In this HackerEarth Separate paths problem solution, You are given a directed graph that contains N nodes (numbered from 1 to N) and M edges.

A valid path is a path that starts from a node that does not contain any edges that are directed towards it. That is, the value of Indegree of node is 0. This path can also contain only one node in it. That is, the paths of length 0 are also valid paths but they must still follow the main condition that the starting node (in this case the only node) should not contain any edges that are directed towards it.

You are required to calculate the number of unordered pair of nodes such that there exist two valid paths that end at these nodes.
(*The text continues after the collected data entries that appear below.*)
Relaxed point defects in Zn2Ge3O8 (P4332)

Each is one defect in a periodic cell, named by the atoms that it adds and removes. Nearby atoms may have rearranged, and its site needn't be the most stable one. Unless it was free, the lattice is the bulk crystal's, which may come from another functional.

O in place of one Ge atom (Ge23O65Zn16, charge -3, atomic moments summing to 0.9 μB), loosely relaxed in r2SCAN:
104
Lattice="8.2166 8.2166 0 8.2166 0 -8.2166 0 8.2166 -8.2166" pbc="T T T"
Zn 10.258 10.287 -14.396
Zn 14.363 14.341 -14.392
Ge 7.209 9.262 -13.406
O 13.18 13.161 -13.45
O 9.015 9.33 -13.29
Ge 13.35 11.333 -13.35
O 11.403 11.437 -13.296
Ge 11.284 13.358 -13.29
O 6.948 7.395 -13.206
Zn 16.406 12.382 -12.389
Zn 8.296 12.256 -12.263
O 9.036 7.264 -11.615
O 11.157 9.373 -11.599
O 13.135 11.188 -11.522
O 11.154 13.153 -11.473
Ge 7.186 7.158 -11.4
O 7.295 9.123 -11.443
Ge 9.34 9.161 -11.36
O 9.407 11.049 -11.278
O 7.239 5.326 -11.168
O 5.282 7.307 -11.118
Ge 11.275 11.23 -11.137
Zn 10.171 6.477 -10.276
Zn 6.148 10.283 -10.329
Zn 14.295 10.345 -10.257
Zn 10.253 14.331 -10.246
O 9.495 8.711 -9.65
O 7.35 3.325 -9.367
O 7.098 7.108 -9.41
O 11.483 11.195 -9.408
Ge 7.17 5.16 -9.266
Ge 5.116 7.211 -9.298
Ge 13.374 7.177 -9.262
Ge 9.235 3.11 -9.223
O 9.132 5.09 -9.162
O 6.994 11.43 -9.167
Ge 7.216 13.163 -9.226
O 5.357 5.354 -9.123
O 11.562 7.006 -9.05
O 3.283 7.096 -9.092
O 5.232 9.075 -9.065
O 9.09 13.342 -9.069
O 13.484 9.065 -9.049
O 9.056 10.722 -8.284
Zn 4.179 12.338 -8.262
Zn 12.335 12.348 -8.276
Zn 8.22 0.042 -8.202
Zn 8.335 8.506 -8.245
O 9.345 3.296 -7.407
O 7.392 5.276 -7.366
O 1.238 7.105 -7.266
O 9.452 7.056 -7.275
O 5.031 7.314 -7.304
O 13.251 7.33 -7.279
O 7.383 13.471 -7.321
Ge 9.211 5.186 -7.151
Ge 11.276 7.209 -7.195
Ge 3.058 7.258 -7.21
Ge 5.154 9.296 -7.247
Ge 13.337 9.312 -7.242
Ge 9.204 13.427 -7.229
O 11.195 5.242 -7.077
O 2.964 5.27 -7.105
O 11.47 9.037 -7.069
O 3.263 9.075 -7.106
O 9.259 11.462 -7.117
O 7 0.976 -7.013
O 5.021 2.916 -7.009
O 7.022 9.084 -6.974
O 5.018 11.103 -7.017
Zn 6.191 6.177 -6.149
Zn 10.32 10.189 -6.085
O 1.19 5.052 -5.387
O 4.955 4.972 -5.251
O 9.394 5.046 -5.33
O 3.211 7.011 -5.335
O 11.41 6.978 -5.293
O 5.26 9.335 -5.266
O 5.214 1.179 -5.247
Ge 5.172 3.153 -5.143
Ge 3.051 5.209 -5.106
Ge 7.207 9.242 -5.149
O 6.986 2.939 -5.017
O 3.173 3.237 -5.029
O 6.979 11.128 -5.036
O 7.094 7.352 -4.898
O 9.031 9.338 -4.943
Zn 4.169 8.154 -4.103
Zn 12.298 8.219 -4.099
O 4.906 3.015 -3.274
O 2.918 5.038 -3.282
O 2.868 1.245 -3.208
O 7.293 9.154 -3.17
Ge 3.095 3.159 -3.054
Ge 7.223 7.124 -3.071
Ge 9.266 9.232 -3.06
O 1.119 3.012 -2.986
O 9.1 7.41 -2.952
O 7.35 5.301 -2.898
O 5.337 7.261 -2.877
O 0.922 1.279 -1.187
O 2.91 3.23 -1.234
O 7.105 7.116 -1.137
O 5.39 5.341 -0.897

O in place of one Ge atom (Ge23O65Zn16, charge +1, atomic moments summing to 0.8 μB), loosely relaxed in r2SCAN:
104
Lattice="8.2166 8.2166 0 8.2166 0 -8.2166 0 8.2166 -8.2166" pbc="T T T"
Zn 10.267 10.299 -14.455
Zn 14.37 14.376 -14.32
Ge 7.209 9.259 -13.439
O 13.168 13.168 -13.416
O 9.043 9.303 -13.319
Ge 13.372 11.35 -13.339
O 11.406 11.41 -13.263
Ge 11.284 13.393 -13.297
O 7.097 7.391 -13.142
Zn 16.401 12.366 -12.353
Zn 8.241 12.304 -12.306
Zn 12.31 16.419 -12.312
Ge 9.317 9.262 -11.496
O 13.113 11.192 -11.458
O 11.143 13.155 -11.476
O 7.345 9.192 -11.413
O 11.126 9.363 -11.42
Ge 7.208 7.22 -11.316
O 9.395 11.09 -11.281
Ge 11.273 11.275 -11.288
O 7.348 5.404 -11.138
O 5.327 7.354 -11.096
O 9.09 7.502 -11.096
Zn 10.303 6.193 -10.31
Zn 6.092 10.266 -10.335
Zn 14.354 10.303 -10.264
Zn 10.248 14.362 -10.252
O 7.359 3.313 -9.39
O 11.423 11.257 -9.428
Ge 7.17 5.13 -9.262
O 7.087 7.129 -9.345
Ge 5.095 7.223 -9.284
Ge 13.333 7.175 -9.294
Ge 9.245 3.082 -9.244
O 5.351 5.347 -9.161
O 7.087 11.478 -9.214
Ge 7.216 13.339 -9.222
O 9.14 5.055 -9.149
O 11.519 7.047 -9.08
O 3.274 7.104 -9.084
O 13.456 9.064 -9.073
O 9.249 9.476 -9.065
O 5.246 9.103 -9.048
O 9.096 13.334 -9.036
O 9.266 10.797 -8.754
Zn 8.217 0.073 -8.245
Zn 4.177 4.171 -8.206
Zn 8.144 8.12 -8.028
O 9.336 3.267 -7.422
O 7.399 5.283 -7.378
O 9.257 11.094 -7.436
O 9.474 7.003 -7.284
O 5.032 7.322 -7.304
O 13.262 7.293 -7.306
Ge 13.351 9.281 -7.263
O 7.364 13.469 -7.31
Ge 9.216 5.132 -7.152
O 1.229 7.158 -7.25
Ge 11.298 7.184 -7.198
Ge 3.064 7.279 -7.206
Ge 5.138 9.318 -7.228
Ge 9.171 13.555 -7.209
O 11.202 5.231 -7.076
O 2.925 5.253 -7.139
O 11.487 9.009 -7.112
O 3.269 9.085 -7.1
O 7.002 0.935 -7.028
O 5.026 2.884 -7.047
O 7.002 9.17 -6.953
O 5.036 11.129 -7.013
Zn 6.179 6.15 -6.147
Zn 10.342 10.078 -6.055
O 1.182 4.928 -5.452
O 5.241 1.141 -5.266
O 4.943 4.933 -5.302
O 9.411 5.019 -5.334
O 3.172 6.98 -5.337
O 11.412 6.993 -5.304
Ge 5.176 3.12 -5.169
Ge 3.063 5.154 -5.167
O 5.225 9.36 -5.239
O 3.184 3.182 -5.073
Ge 7.187 9.253 -5.127
O 6.997 2.92 -5.047
O 6.969 11.134 -4.99
O 7.076 7.358 -4.938
O 9.01 9.338 -4.943
Zn 4.12 8.15 -4.103
O 4.916 3 -3.294
O 2.921 4.977 -3.35
O 2.871 1.216 -3.228
O 7.285 9.128 -3.173
Ge 3.098 3.1 -3.075
Ge 7.205 7.133 -3.122
Ge 9.271 9.207 -3.073
O 1.129 2.989 -3.001
O 9.078 7.389 -2.965
O 7.347 5.312 -2.885
O 5.321 7.248 -2.897
O 2.913 3.228 -1.258
O 0.936 1.258 -1.21
O 7.084 7.097 -1.14
O 5.378 5.297 -0.919
Zn 4.136 4.105 -0.032

Zn in place of one O atom (Ge24O63Zn17, charge +2), loosely relaxed in r2SCAN:
104
Lattice="8.2166 8.2166 0 8.2166 0 -8.2166 0 8.2166 -8.2166" pbc="T T T"
Zn 10.127 10.224 -14.356
Zn 14.349 14.354 -14.355
Ge 7.534 9.469 -13.597
Zn 9.233 7.226 -13.355
O 13.152 13.151 -13.429
Ge 13.345 11.331 -13.343
Ge 11.273 13.404 -13.326
O 7.229 7.315 -13.186
O 11.338 11.396 -13.25
Zn 12.336 8.214 -12.281
Zn 16.378 12.319 -12.316
O 10.988 9.403 -11.503
O 13.096 11.157 -11.464
O 11.14 13.177 -11.505
O 7.424 9.153 -11.38
Ge 7.126 7.207 -11.337
O 9.157 7.394 -11.291
Ge 11.289 11.312 -11.283
O 9.304 11.148 -11.152
O 7.311 5.395 -11.145
O 5.295 7.376 -11.131
Ge 9.268 9.212 -10.99
Zn 10.348 6.128 -10.253
Zn 6.155 10.302 -10.261
Zn 10.274 14.42 -10.326
Zn 14.347 10.296 -10.246
O 11.105 11.405 -9.451
O 7.362 3.31 -9.399
O 7.092 7.135 -9.383
Ge 7.16 5.125 -9.266
Ge 5.095 7.227 -9.301
Ge 13.308 7.208 -9.267
O 7.368 11.512 -9.322
Ge 9.249 3.066 -9.232
O 5.334 5.352 -9.166
O 9.174 9.449 -9.215
Ge 7.129 13.337 -9.231
O 9.138 5.046 -9.149
O 3.265 7.104 -9.099
O 11.485 7.118 -9.068
O 13.421 9.088 -9.053
Ge 9.24 11.31 -9.149
O 9.149 13.279 -9.104
O 5.223 9.098 -9.038
Zn 12.36 12.317 -8.266
Zn 8.17 8.196 -8.078
O 9.346 3.263 -7.405
O 7.389 5.282 -7.392
O 9.446 7.026 -7.283
O 5 7.312 -7.292
O 13.251 7.31 -7.293
O 9.358 11.489 -7.336
O 7.392 13.493 -7.346
Ge 9.208 5.146 -7.163
O 1.21 7.08 -7.209
Ge 3.08 7.235 -7.248
Ge 11.264 7.24 -7.177
Ge 5.103 9.311 -7.213
Ge 13.368 9.295 -7.225
Ge 9.203 13.331 -7.169
O 7.034 0.964 -7.115
O 2.965 5.273 -7.087
O 11.184 5.259 -7.082
O 5.034 2.906 -7.037
O 3.199 9.05 -7.047
O 11.489 9.054 -7.044
O 6.975 9.168 -6.967
O 4.997 11.117 -7.008
Zn 6.207 6.161 -6.158
Zn 10.262 10.228 -6.16
O 5.379 1.166 -5.273
O 4.986 4.952 -5.264
O 1.167 5.134 -5.312
O 9.4 5.055 -5.343
O 3.088 7.011 -5.273
O 11.413 7.004 -5.299
Ge 5.214 3.11 -5.158
O 5.205 9.359 -5.237
O 7.05 3.033 -5.074
O 3.195 3.211 -5.052
Ge 3.146 5.134 -5.116
Ge 7.193 9.263 -5.148
O 9.016 9.367 -4.975
O 6.95 11.142 -5.011
O 7.055 7.376 -4.93
Zn 4.122 0.068 -4.183
Zn 8.23 4.199 -4.085
O 4.959 2.97 -3.28
O 2.994 4.973 -3.304
O 2.888 1.215 -3.233
O 7.283 9.148 -3.182
Ge 3.132 3.082 -3.058
Ge 7.179 7.173 -3.113
Ge 9.282 9.224 -3.108
O 1.147 2.993 -2.998
O 9.061 7.408 -2.98
O 7.295 5.352 -2.886
O 5.291 7.291 -2.874
O 0.957 1.248 -1.229
O 2.917 3.212 -1.246
O 7.072 7.092 -1.136
O 5.319 5.318 -0.904
Zn 8.235 8.259 -0.082
Zn 4.105 4.101 -0.009

Zn in place of one O atom (Ge24O63Zn17, charge +4), loosely relaxed in r2SCAN:
104
Lattice="8.2166 8.2166 0 8.2166 0 -8.2166 0 8.2166 -8.2166" pbc="T T T"
Zn 10.742 10.63 -14.874
Zn 14.334 14.332 -14.412
Ge 6.966 9.283 -13.367
O 13.17 13.177 -13.432
Zn 9.256 7.091 -13.324
Ge 13.365 11.354 -13.327
Ge 11.272 13.413 -13.313
O 7.245 7.38 -13.178
O 11.376 11.441 -13.236
Zn 16.383 12.286 -12.322
O 7.455 9.173 -11.505
O 11.008 9.401 -11.548
O 13.105 11.171 -11.463
O 11.147 13.189 -11.494
Ge 7.146 7.155 -11.288
O 9.149 7.399 -11.306
Ge 11.298 11.325 -11.283
O 7.315 5.368 -11.157
O 9.319 11.132 -11.167
O 5.324 7.39 -11.132
Ge 9.329 9.212 -10.98
Zn 14.355 10.306 -10.275
Zn 10.266 14.427 -10.324
Zn 10.353 6.112 -10.234
Zn 6.143 10.346 -10.227
O 11.109 11.378 -9.452
O 7.334 3.308 -9.383
O 7.109 7.128 -9.387
Ge 7.148 5.112 -9.25
Ge 5.094 7.22 -9.296
Ge 13.332 7.215 -9.287
O 7.38 11.526 -9.33
Ge 7.168 13.359 -9.252
Ge 9.205 3.08 -9.244
O 9.117 5.053 -9.151
O 5.33 5.348 -9.183
O 9.134 9.441 -9.232
Ge 9.244 11.307 -9.151
O 3.268 7.098 -9.098
O 11.504 7.118 -9.084
O 13.477 9.095 -9.055
O 9.165 13.279 -9.102
O 5.272 9.087 -9.044
Zn 12.36 12.314 -8.278
Zn 8.219 0.067 -8.236
Zn 8.169 8.186 -8.064
O 9.273 3.271 -7.407
O 7.373 5.277 -7.385
O 7.406 13.499 -7.353
O 9.446 7.022 -7.292
O 5.034 7.286 -7.303
O 13.245 7.328 -7.297
Ge 13.3 9.302 -7.268
O 9.361 11.481 -7.342
Ge 9.186 5.164 -7.155
O 1.216 7.092 -7.159
Ge 3.095 7.201 -7.248
Ge 11.258 7.234 -7.197
Ge 5.16 9.277 -7.214
Ge 9.21 13.316 -7.174
O 11.178 5.243 -7.087
O 2.971 5.262 -7.079
O 3.284 8.991 -7.07
O 11.451 9.057 -7.105
O 5.031 2.898 -7.013
O 7.007 9.206 -6.972
O 4.854 11.092 -7.007
O 7.032 0.922 -6.943
Zn 10.257 10.225 -6.161
Zn 6.225 6.176 -6.143
O 9.395 5.038 -5.343
O 1.17 5.099 -5.309
O 3.094 7.002 -5.263
O 11.389 7.002 -5.319
O 5.155 1.13 -5.225
O 4.995 4.973 -5.246
O 5.236 9.371 -5.242
Ge 5.152 3.159 -5.141
Ge 3.147 5.134 -5.097
Ge 7.215 9.274 -5.144
O 6.958 11.159 -5.052
O 7.004 2.901 -5.019
O 3.191 3.213 -5.039
O 9.031 9.391 -4.954
O 7.083 7.392 -4.94
Zn 8.222 4.156 -4.109
Zn 4.151 8.215 -4.085
Zn 12.191 8.194 -4.074
O 4.946 2.975 -3.263
O 2.992 4.965 -3.288
O 2.868 1.223 -3.161
O 7.291 9.16 -3.187
Ge 7.2 7.173 -3.126
Ge 9.262 9.232 -3.077
O 1.139 3.002 -2.975
Ge 3.118 3.08 -3.021
O 9.072 7.418 -2.984
O 7.322 5.35 -2.905
O 5.315 7.3 -2.885
O 0.919 1.259 -1.195
O 2.899 3.216 -1.203
O 7.097 7.104 -1.134
O 5.356 5.34 -0.929
Zn 4.146 4.175 -0.069

Zn in place of one O atom (Ge24O63Zn17, charge -2), loosely relaxed in r2SCAN:
104
Lattice="8.2166 8.2166 0 8.2166 0 -8.2166 0 8.2166 -8.2166" pbc="T T T"
Zn 12.296 12.285 -16.409
Zn 16.43 16.423 -16.422
Zn 10.235 10.249 -14.519
Zn 14.383 14.358 -14.37
O 13.151 13.179 -13.563
Ge 7.199 9.21 -13.39
Ge 13.349 11.333 -13.424
O 9.006 9.304 -13.254
Ge 11.174 13.378 -13.26
O 7.079 7.333 -13.154
Zn 11.16 10.997 -12.597
Zn 16.309 12.271 -12.365
Zn 12.234 16.271 -12.306
O 11.091 9.307 -11.56
O 7.307 9.13 -11.404
O 11.505 13.914 -11.382
Ge 7.21 7.175 -11.324
Ge 9.317 9.233 -11.337
O 9.074 7.408 -11.19
O 9.248 11.162 -11.216
O 7.377 5.361 -11.144
O 5.345 7.344 -11.097
O 13.771 11.746 -11.038
Ge 12.046 12.161 -10.931
Zn 10.258 6.166 -10.313
Zn 14.405 10.211 -10.195
Zn 6.166 10.276 -10.247
Zn 10.186 14.53 -10.168
O 7.072 7.065 -9.363
O 9.266 9.464 -9.437
O 11.212 11.67 -9.352
O 7.394 3.245 -9.273
Ge 7.128 5.058 -9.301
Ge 5.096 7.197 -9.287
Ge 13.309 7.15 -9.296
Ge 9.326 11.297 -9.321
O 7.378 11.47 -9.344
Ge 9.235 3.047 -9.206
O 9.122 5.023 -9.167
O 5.285 5.305 -9.168
Ge 7.128 13.271 -9.25
O 9.103 13.263 -9.154
O 11.492 7.081 -9.134
O 5.24 9.057 -9.06
O 3.276 7.118 -9.022
O 13.448 9.03 -9.049
Zn 8.254 8.273 -8.314
Zn 4.214 4.14 -8.019
O 9.368 11.456 -7.46
O 9.302 3.265 -7.398
O 7.326 5.23 -7.423
O 9.4 7.049 -7.388
O 7.373 13.445 -7.367
O 1.213 6.996 -7.3
O 5.036 7.246 -7.314
O 13.221 7.264 -7.327
Ge 9.148 5.167 -7.181
O 11.095 5.256 -7.181
Ge 3.044 7.212 -7.168
Ge 11.218 7.193 -7.247
Ge 5.168 9.238 -7.233
Ge 13.325 9.215 -7.222
Ge 9.185 13.316 -7.167
O 2.941 5.236 -7.058
O 3.261 9.015 -7.102
O 11.446 9.029 -7.133
O 7.073 9.097 -7.061
O 5.108 11.053 -7.148
O 6.987 0.871 -6.997
O 5.055 2.817 -6.991
Zn 10.216 10.225 -6.231
Zn 6.19 6.126 -6.143
O 9.174 5.225 -5.364
O 11.331 6.987 -5.403
O 4.937 4.885 -5.278
O 1.155 4.957 -5.343
O 3.15 6.938 -5.302
O 5.343 9.069 -5.343
O 5.205 1.072 -5.233
Ge 7.218 9.174 -5.231
Ge 5.143 3.056 -5.115
Ge 3.041 5.125 -5.102
O 6.971 11.06 -5.116
O 6.952 2.869 -5.027
O 3.165 3.141 -5.039
O 7.158 7.277 -4.95
O 9.034 9.335 -4.986
Zn 8.186 4.1 -4.166
Zn 4.119 8.138 -4.135
O 2.953 4.923 -3.288
O 2.849 1.154 -3.2
O 4.91 2.936 -3.24
O 7.268 9.105 -3.218
Ge 3.089 3.032 -3.052
Ge 7.177 7.113 -3.137
Ge 9.234 9.21 -3.1
O 1.103 2.951 -2.987
O 9.028 7.4 -2.981
O 7.271 5.297 -2.912
O 5.305 7.24 -2.901
O 0.903 1.21 -1.199
O 2.891 3.154 -1.236
O 7.066 7.052 -1.138
O 5.309 5.266 -0.925

Zn in place of one O atom (Ge24O63Zn17, charge +3, atomic moments summing to 0.7 μB), loosely relaxed in r2SCAN:
104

These two paths should not contain any node in common.


HackerEarth Separate paths problem solution


HackerEarth Separate paths problem solution.

#include<bits/stdc++.h>
using namespace std;

#define ll long long
#define endl "\n"
#define PB push_back
#define MP make_pair
#define fr(i,n) for(i=1;i<=n;i++)

typedef vector<ll> vl;
const ll N = 510;

vl v[N],v1;
ll vis[N], cur, deg[N], ans[N][N];

void dfs(ll s)
{
vis[s]=1;
for(auto it:v[s])
if(vis[it]==0 && it!=cur)
dfs(it);
return;
}

int main()
{
ll t,i,j,n,m,x,y,cnt;
cin>>t;
while(t--)
{
cin>>n>>m;
cur=-1;
for(i=0;i<=n;i++) v[i].clear();
fr(i,n) deg[i]=0;
fr(i,n) fr(j,n) ans[i][j]=1;

fr(i,m)
{
cin>>x>>y;
v[x].PB(y);
deg[y]++;
}
fr(i,n) if(deg[i]==0) v[0].PB(i);

fr(i,n)
{
cur=i, v1.clear();
fr(j,n) vis[j]=0;
dfs(0);
fr(j,n) if(vis[j]==0)
{
v1.PB(j);
ans[i][j]=ans[j][i]=0;
}
for(auto it:v1) for(auto it2:v1)
ans[it][it2]=0;
}
cnt=0;
fr(i,n) for(j=i+1;j<=n;j++) cnt+=ans[i][j];
cout<<cnt<<endl;
}
return 0;
}

Second solution

#include <bits/stdc++.h>
using namespace std;
typedef long long ll;
const int maxn = 500 + 14;

int n, m, ban, in[maxn];
vector<int> g[maxn];
bool seen[maxn], ok[maxn][maxn];
void dfs(int v){
if(seen[v] || v == ban)
return;
seen[v] = 1;
for(auto u : g[v])
dfs(u);
}
void solve(){
cin >> n >> m;
fill(g, g + n, vector<int> ());
fill(in, in + n, 0);
for(int i = 0; i < m; i++){
int v, u;
cin >> v >> u;
v--, u--;
g[v].push_back(u);
in[u]++;
}
memset(ok, 1, sizeof ok);
for(ban = 0; ban < n; ban++){
fill(seen, seen + n, 0);
for(int i = 0; i < n; i++)
if(!in[i])
dfs(i);
for(int i = 0; i < n; i++)
for(int j = 0; j < n; j++)
if(!seen[i] && !seen[j])
ok[i][j] = 0;
}
int ans = 0;
for(int i = 0; i < n; i++)
for(int j = 0; j < i; j++)
ans += ok[i][j];
cout << ans << '\n';
}
int main(){
ios::sync_with_stdio(0), cin.tie(0);
int t;
cin >> t;
while(t--){
solve();
}
}